From: Sebastian Andrzej Siewior <[email protected]> Sent: Wednesday, March 
18, 2026 3:11 AM
> 
> On 2026-03-17 17:26:39 [+0000], Michael Kelley wrote:
> > > > Who is other one and does it have its add_interrupt_randomness() there
> > > > already?
> > >
> > > It's the arm64 path of the hv support.

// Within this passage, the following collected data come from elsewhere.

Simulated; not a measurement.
{"formula": "HgCd7Te8", "space_group": "F-43m", "property": "Pockels effect", "method": {"name": "r²SCAN perturbation theory for χ⁽²⁾, the Raman tensors and the Born charges, and r²SCAN+rVV10 finite displacements for the vibrations at Γ, in a clamped cell at 0 K and at low optical frequency", "program": "The DFT code, with our own scripts for combining those by Veithen, Gonze and Ghosez's formula", "known_error": "In our tests on three crystals whose gaps in r²SCAN are under 1.5 eV, CdSe's r was 0.9 times the measured one, GaAs's 1.4 times, and CuCl's had the wrong sign."}, "notes": ["r is in Voigt's notation, with x, y and z along a, b and c. Symmetry gives the entries that aren't listed, and all change sign in the inverted crystal.", "Each largest value is over all polarisations of the light and directions of the field. The field's sense, which isn't given, is the one that makes r positive, and its parts' signs follow that.", "A field E changes the refractive index n by −n³rE/2.", "A direction in square brackets is a lattice vector's.", "The tests that give the known error had no compound of Hg.", "The values leave out spin–orbit coupling.", "The remaining notes are on the crystal's structure and ground state.", "Without spin–orbit coupling, a narrow gap in r²SCAN+rVV10 of a compound of Sb, Te, Hg or Tl can be too wide as well as too narrow.", "With spin–orbit coupling a gap in r²SCAN+rVV10 is usually too narrow, so it needn't be nearer the real one than the gap without."], "caution": "The crystal's structure or ground state is in some doubt; see the notes after the results.", "values": {"largest_r_pm_per_V": 8.56, "largest_n3r_pm_per_V": 198, "largest_n3r_over_the_permittivity_along_the_field_pm_per_V": 16.9, "of_the_largest_r": {"light_polarised": "along [111]", "field": "along [111]", "electrons_part_pm_per_V": 7.13, "ions_part_pm_per_V": 1.43, "clamped_permittivity_along_the_field": 11.7, "vibrations_that_give_most": [{"frequency_cm-1": 21, "part_pm_per_V": 0.55, "kinetic_energy": "47% on Hg, 33% on Te and 20% on Cd"}, {"frequency_cm-1": 142, "part_pm_per_V": 0.5, "kinetic_energy": "50% on Te and 49% on Cd"}, {"frequency_cm-1": 133, "part_pm_per_V": 0.16, "kinetic_energy": "66% on Cd and 32% on Te"}]}, "r_pm_per_V": {"r41": 7.41}, "electrons_parts_pm_per_V": {"r41": 6.18}, "ions_parts_pm_per_V": {"r41": 1.24}, "refractive_index": 2.849}, "structure": {"cell": {"a": 13.037}, "sites": [["Hg", "4a", 0, 0, 0], ["Cd", "4b", 0.5, 0.5, 0.5], ["Cd", "24g", 0.0003, 0.25, 0.25], ["Te", "16e", 0.375, 0.375, 0.375], ["Te", "16e", 0.8747, 0.8747, 0.8747]], "relaxed_in": "r²SCAN+rVV10", "starting_structure": "an ordered model of a disordered alloy, made by putting other elements into a structure from the Materials Project or the Crystallography Open Database and relaxing it with the learned potential PET-OMat"}, "ground_state": {"method": "r²SCAN+rVV10", "program": "dft", "energy_above_hull_meV_per_atom": 2, "magnetic_order": "none"}, "notes_on_the_results": {"notes": ["The electrons' response keeps r²SCAN's own gap, which is about 0.9 eV on its k-mesh, though a mesh can miss the band edges. The cell is clamped, as above its acoustic resonances, so the part that a piezoelectric strain adds is left out.", "The product n³r is largest for about the same light and field as r.", "The ratio of n³r to the clamped permittivity along the field is largest for about the same light and field as r.", "The remaining notes are on the crystal's structure and ground state.", "The ground state's band edges weren't searched for again with spin–orbit coupling, so its gap with that may be too wide."]}, "run_times": {"this_property": ["r²SCAN DFPT Raman tensors and χ⁽²⁾ with their ground state (16 atoms, 3×3×3 k-mesh, 5×5×5 k-mesh for the density and further k-points of its own for the field's response): 29 min on 16 vCPUs (AMD EPYC).", "r²SCAN+rVV10 finite-difference Γ-point phonons with their ground state (16 atoms, 4×4×4 k-mesh): 2.3 min on 16 vCPUs (AMD EPYC).", "r²SCAN DFPT permittivity and Born charges with their ground state (16 atoms, 4×4×4 k-mesh, further k-points of its own for the field's response): 86 s on 16 vCPUs (AMD EPYC).", "Together these used 8.6 vCPU-hours."]}}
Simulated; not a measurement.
{"formula": "Sr2FeGa3", "space_group": "P6_3/mmc", "property": "optical response and colour of a metal", "method": {"name": "r²SCAN", "program": "dft", "known_error": "In our tests on 21 metals, its reflectance near 633 nm missed the measured one by 4 percentage points in the median, but by 19 to 28 in copper, TiN and AuAl₂, and in an earlier test by 38 in VN."}, "notes": ["The spectrum is that of independent particles, without local fields or spin–orbit coupling. The free electrons' damping isn't calculated, but taken as 0.1 eV. The transitions between bands are smeared by 0.1 eV, and their lifetimes, which would smooth peaks and dips, are left out.", "A reflectance is a flat surface's at normal incidence, and the colour is that of its mirror reflection in daylight. They and ε are means over polarisations. The film is free-standing and has that mean ε, and the sunlight is AM1.5G. The sphere is far smaller than the wavelength, and a value for a range is a mean over photon energy. The dip is the lowest clear local minimum from 390 to 750 nm, and its place is only rough.", "These are the figures of the magnetic order that is given, and can change much with that order. The plasma energy and colour can be far off if the moments are false.", "The lowest plasmon is taken as the first energy at which ε₁ rises through zero with an ε₂ under 2, or under 5 if that zero is sharp. The strongest peak of energy loss can lie far higher. Over 8 eV ε₁ often grazes zero, so the plasmon can be many eV wide, and another zero could have counted. Its energy hasn't been tested against measurement.", "The remaining notes are on the crystal's structure and ground state.", "r²SCAN puts the magnetic metals Cr, Fe and Co too low in energy beside many of their compounds, so one that has been made can seem unstable, most of all where that element is among its competing phases.", "r²SCAN can give a metal moments that are too large, or that the real one lacks, and can choose the wrong order."], "caution": "The crystal's structure or ground state is in some doubt; see the notes after the results.", "values": {"unscreened_plasma_energy_of_free_electrons_eV": 2.22, "least_unscreened_plasma_energy_over_polarisations_eV": 1.82, "polarisation_of_plasmon_and_onset": "along c", "lowest_plasmon_eV": 12.5, "interband_onset_eV": null, "reflectance_percent": {"450 nm": 44, "550 nm": 53, "633 nm": 59, "650 nm": 61}, "permittivity_at_633_nm": {"ε1": -7.0, "ε2": 15}, "dip_in_reflectance": {"wavelength_nm": 440, "reflectance_percent": 43}, "interband_ε2": {"0.5 eV": 48, "0.75 eV": 49, "1 eV": 52, "1.25 eV": 38, "1.5 eV": 31, "2 eV": 15, "3 eV": 11, "5 eV": 6.6}, "plasmonic_quality_−ε1/ε2_at_633_nm": 0.47, "colour_CIELAB": {"L*": 78, "a*": 2, "b*": 9, "C*": 9}, "sunlight_absorbed_by_an_opaque_piece_percent": 41, "daylight_through_a_10_nm_film_percent": 34, "width_of_hyperbolic_range_eV": 0.0, "absorption_of_a_small_sphere_in_water_um2_per_um3": {"400 to 700 nm": 21, "700 to 1350 nm": 4.3}, "mean_interband_ε2_from_800_to_2500_nm": 45}, "structure": {"cell": {"a": 6.092, "c": 8.421}, "sites": [["Sr", "4f", "1/3", "2/3", 0.0479], ["Fe", "2a", 0, 0, 0], ["Ga", "6h", 0.8549, 0.7098, 0.25]], "relaxed_in": "r²SCAN", "starting_structure": "a guess, made by putting other elements into a known structure and scaling its cell"}, "ground_state": {"method": "r²SCAN", "program": "dft", "energy_above_hull_meV_per_atom": 192, "magnetic_order": "antiferromagnetic", "kind_of_order_is_decided_in_this_method": false}, "notes_on_the_results": {"notes": ["The free electrons' plasma energy is 2.22 eV (1.8 across c and 2.9 along c). The plasmon is given for light polarised along c, where the crystal conducts best. That polarisation's ε₁ first rises through zero at 0.35 eV, but with an ε₂ of 41 that is too damped to count as a plasmon. The lowest zero that is sharp, or has little loss, is the plasmon at 12.50 eV.", "Up to 8 eV, the mean ε₂ of the transitions between bands has a local peak of 55 at 0.6 eV. For light polarised along c, the ε₂ of the transitions between bands is already over 1 at 0.3 eV, the lowest energy that is looked at, so no onset is given. A clear window, in which it stays under 1 just above the plasmon, is looked for only where the plasmon lies under 5 eV.", "At 633 nm, by axis, ε is −8.8 + 18i across c and −3.5 + 9.2i along c. Depending on the polarisation, it reflects 63% across c and 50% along c, a contrast of 13 points.", "The absorption of a small sphere of it in water has no strong, clear peak between 0.5 and 5 eV, but rises to 74 μm² per μm³ by 5 eV. The sphere's plasmon needs ε₁ near −3.5 and a small ε₂.", "From 2.82 eV to 3.69 eV, ε₁ is negative for one polarisation and positive for another, and that is the widest of several such stretches. But to count as hyperbolic it has to be larger in size than ε₂ in both, and no such range is 0.05 eV wide. Within that stretch it comes nearest at 3.39 eV, where ε is −3.3 + 10i across c and 3.0 + 9.1i along c.", "The remaining notes are on the crystal's structure and ground state.", "The magnetic order is undecided, since the lowest states are too close to rank with confidence."]}, "run_times": {"this_property": ["r²SCAN single point with independent-particle optics (12 atoms, 384 k-points, 185 bands, k·p interpolation between the k-points, spin-polarised): 89 s on 16 vCPUs (AMD EPYC)."]}}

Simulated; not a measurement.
{"formula": "KMnF4·H2O", "space_group": "C2/c", "property": "relaxed structure and formation energy", "method": {"name": "r²SCAN+U (U = 1.7 eV on Mn)", "program": "dft", "known_error": "On oxides and halides with a U in our tests, it missed measured formation enthalpies by 0.03 eV per atom and volumes by 1% on average. Its competing phases and elements may have used any of our builds. Put on one zero, their energies agreed within 0.13 meV per atom in nine of ten, but about one magnetic run in fifty ended in another state."}, "notes": ["The hull is built from a list of measured and predicted phases of these elements, in the same method. Most of those were relaxed by a learned potential and then loosely by DFT, which in a few left the potential's cell as it was.", "The energies of the metals with a U, and of O₂, F₂ and Cl₂, each have a shift that is fitted to measured formation enthalpies.", "In our tests on fluorides of Cr and Co, the method favoured the metal's higher valence by about 0.2 eV per metal atom, which bears on the energy above the hull.", "The formation energy leaves out zero-point energy, which matters with so much hydrogen.", "A label such as Mn1 counts that element's sites, in the structure's order.", "The formation energy is relative to bcc K, Mn's fitted energy, O₂'s fitted energy, H₂ molecules and F₂'s fitted energy.", "Our list of phases has no other structure of this formula, so none was compared.", "In our tests on five chlorides and bromides, the gap in r²SCAN with a U was up to 1.5 eV too narrow. We have tested no fluoride, whose gap may be several eV too narrow.", "r²SCAN+U can choose the wrong magnetic order, or give one to a crystal that really has none."], "caution": "Some of these results are doubtful; see the notes after them.", "values": {"formation_energy_eV_per_atom": -2.342, "energy_above_hull_meV_per_atom": 3, "band_gap_eV": 2.0, "gap_is_direct": false, "least_direct_gap_eV": 2.08, "density_g_per_cm3": 2.93, "volume_Å3_per_atom": 11.82, "magnetic_order": "ferrimagnetic", "kind_of_order_is_decided_in_this_method": true, "net_moment_μB_per_formula_unit": 0.0, "dimensions_of_bonding": 3, "is_polar": false, "nearest_neighbours_Å": {"O–H": 0.98, "H–F": 1.69, "Mn–F": 1.8, "K–F": 2.67}, "neighbours": {"K": "11 F at 2.67 to 3.23 Å", "Mn1": "4 F (2 at 1.80 and 2 at 1.99 Å) and 2 O at 2.12 Å [MnF₄O₂ octahedron, uneven bonds]", "Mn2": "6 F (4 at 1.86 and 2 at 2.13 Å) [MnF₆ octahedron, uneven bonds, angles 87 to 95°]", "O": "2 H at 0.98 Å (106° apart) and 1 Mn at 2.12 Å", "H1": "1 O at 0.98 Å, facing 1 F at 1.69 Å (O–H···F 170°)", "H2": "1 O at 0.98 Å, facing 1 F at 1.80 Å (O–H···F 157°)", "F1 and F2": "1 H at 1.69 to 1.80 Å (bonded to another atom), 1 Mn at 1.86 Å and 3 K at 2.79 to 3.22 Å", "F3": "2 Mn at 1.99 and 2.13 Å (133° apart) and 3 K (1 at 2.98, 1 at 2.99 and 1 at 3.23 Å)", "F4": "1 Mn at 1.80 Å and 2 K at 2.67 Å"}, "shortest_distances_of_other_pairs_Å": {"K–Mn": 3.58, "Mn–Mn": 3.78, "K–K": 3.99}, "lowest_mixture_of_other_formulas": [{"formula": "KMnF4", "space_group": "P2_1/c", "share_of_atoms": 0.667, "formation_energy_eV_per_atom": -2.971, "structure_is_from": "the Materials Project"}, {"formula": "H2O", "space_group": "Cmc2_1", "share_of_atoms": 0.333, "formation_energy_eV_per_atom": -1.094, "structure_is_from": "the Materials Project"}], "energy_above_that_mixture_meV_per_atom": 3}, "measured": ["Measured at an unlisted temperature: a = 13.755 Å, b = 6.141 Å, c = 10.334 Å and β = 104.23° (Palacio et al., Journal of Physics Condensed Matter, 1991; COD 1006040). The relaxed volume is 0.6% larger. In the measured cell, the relaxed fractional coordinates put every atom within 0.15 Å of its measured place.", "Measured: volume 11.75 Å³/atom (diffraction)."], "structure": {"cell": {"a": 13.706, "b": 6.181, "c": 10.332, "beta": 103.42}, "sites": [["K", "8f", 0.0784, 0.2392, 0.4432], ["Mn", "4c", 0.25, 0.25, 0], ["Mn", "4e", 0, 0.7468, 0.25], ["O", "8f", 0.2389, 0.3165, 0.1976], ["H", "8f", 0.1804, 0.4052, 0.2003], ["H", "8f", 0.2035, 0.1059, 0.7496], ["F", "8f", 0.069, 0.4689, 0.6826], ["F", "8f", 0.073, 0.0394, 0.6886], ["F", "8f", 0.1013, 0.2416, 0.9404], ["F", "8f", 0.2476, 0.4642, 0.4643]], "relaxed_in": "r²SCAN+U (U = 1.7 eV on Mn)", "before_relaxation": {"source": "a measured one from the Crystallography Open Database", "space_group": "C2/c", "cell": {"a": 13.755, "b": 6.141, "c": 10.334, "beta": 104.23}, "sites": [["K", "8f", 0.0797, 0.2218, 0.4396], ["Mn", "4c", 0.25, 0.25, 0], ["Mn", "4e", 0, 0.7456, 0.25], ["O", "8f", 0.2385, 0.3331, 0.1984], ["H", "8f", 0.1905, 0.4029, 0.208], ["H", "8f", 0.1959, 0.0955, 0.7505], ["F", "8f", 0.0665, 0.4575, 0.6821], ["F", "8f", 0.0734, 0.037, 0.6871], ["F", "8f", 0.1023, 0.2549, 0.937], ["F", "8f", 0.2484, 0.4534, 0.4608]]}}, "notes_on_the_results": {"notes": ["DFT reaches this structure both by itself and after a learned potential has taken the relaxation's first steps. No distortion of lower symmetry was looked for, except any that an order of spins or orbitals brings, so the crystal may be unstable against one.", "Through its 2 O and 4 F, Mn1 shares corners with 2 Mn (Mn–F–Mn 133°). Through its 6 F, Mn2 shares corners with 2 Mn (Mn–F–Mn 133°). That count leaves out K.", "The relaxed crystal is itself among the listed phases, one from the Materials Project, and the Materials Project or the COD lists a sample in its space group.", "Occupations of the d shells' natural orbitals, out of 1 for each spin, with U = 1.7 eV on Mn: Mn1, majority 1.00, 0.99 × 3, 0.36 and minority 0.22, 0.14, 0.08 × 2, 0.04; Mn2, majority 1.00 × 2, 0.99, 0.98, 0.36 and minority 0.22, 0.13, 0.09, 0.06 × 2.", "The electrons with a U may settle in several states, and this is the lowest that a search found in this cell.", "The band gap runs from the top of the valence bands at the zone-boundary point k = (0.5, 0.5, −0.5) in the spin of the positive moments to the bottom of the conduction bands at the zone-boundary point k = (0.5, 0.5, −0.5) in the other. The least direct gap within one spin lies at the zone-boundary point k = (1, 0, 0). Here k is in the reciprocal axes of the conventional cell."]}, "run_times": {"relaxation_and_ground_state": ["The learned potential PET-OMat, first guess at the structure, which DFT may not use (36 atoms): 20 s on 4 vCPUs (AMD EPYC).", "r²SCAN+U single point, 21 runs (spin-polarised): from 11 s (36 atoms, 36 k-points, light settings) to 91 s (72 atoms, 54 k-points) on 16 vCPUs (AMD EPYC), summing to 8.7 min.", "r²SCAN+U single point, 2 runs (36 atoms, 15 k-points, spin-polarised, light settings): 19 to 21 s each on 4 vCPUs (AMD EPYC).", "r²SCAN+U search for the lowest filling of the orbitals, 3 runs (36 atoms, 9 k-points, spin-polarised, light settings): 24 to 49 s each on 4 vCPUs (AMD EPYC), summing to 2.0 min.", "r²SCAN+U relaxation, 4 runs (spin-polarised): from 24 s (36 atoms, 16 k-points, 7 steps) to 3.0 min (72 atoms, 54 k-points, 8 steps) on 16 vCPUs (AMD EPYC), summing to 5.5 min.", "r²SCAN+U single point with band energies, 2 runs (36 atoms, 108 k-points, spin-polarised): 40 s (bands at 51 k-points) and 51 s (bands at 57 k-points) on 16 vCPUs (AMD EPYC).", "Together these used 4.4 vCPU-hours."]}}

Regarding the vmbus IRQ, it seems
> > > to be fully handled here, without an equivalent of
> > > arch/x86/kernel/cpu/mshyperv.c.
> >
> > The arm64 path is the call to request_percpu_irq() in vmbus_bus_init().
> > That call is only made when running on arm64. See the code comment in
> > vmbus_bus_init().
> >
> > The specified interrupt handler is vmbus_percpu_isr(), which again runs
> > only on arm64. It calls vmbus_isr(), which starts the common path for both
> > x86/x64 and arm64.
> >
> > Then the slight weirdness is that the standard Linux IRQ handling for
> > per-CPU IRQs on arm64 with a GICv3 (which is what Hyper-V emulates)
> > does *not* call add_interrupt_randomness().  The function
> > gic_irq_domain_map() sets the IRQ handler for PPI range to
> > handle_percpu_devid_irq(), and that function does not do
> > add_interrupt_randomness().  The other variant, handle_percpu_irq(),
> > calls handle_irq_event_percpu(), which *does* do the
> > add_interrupt_randomness().
> 
> So despite all the generic code on arm64 does not do it? Then don't
> workaround this in your driver. Either talk to the IRQ maintainer and
> suggest adding it there so everyone benefits from or don't because there
> might be a reason to avoid it. Having it in driver code is wrong.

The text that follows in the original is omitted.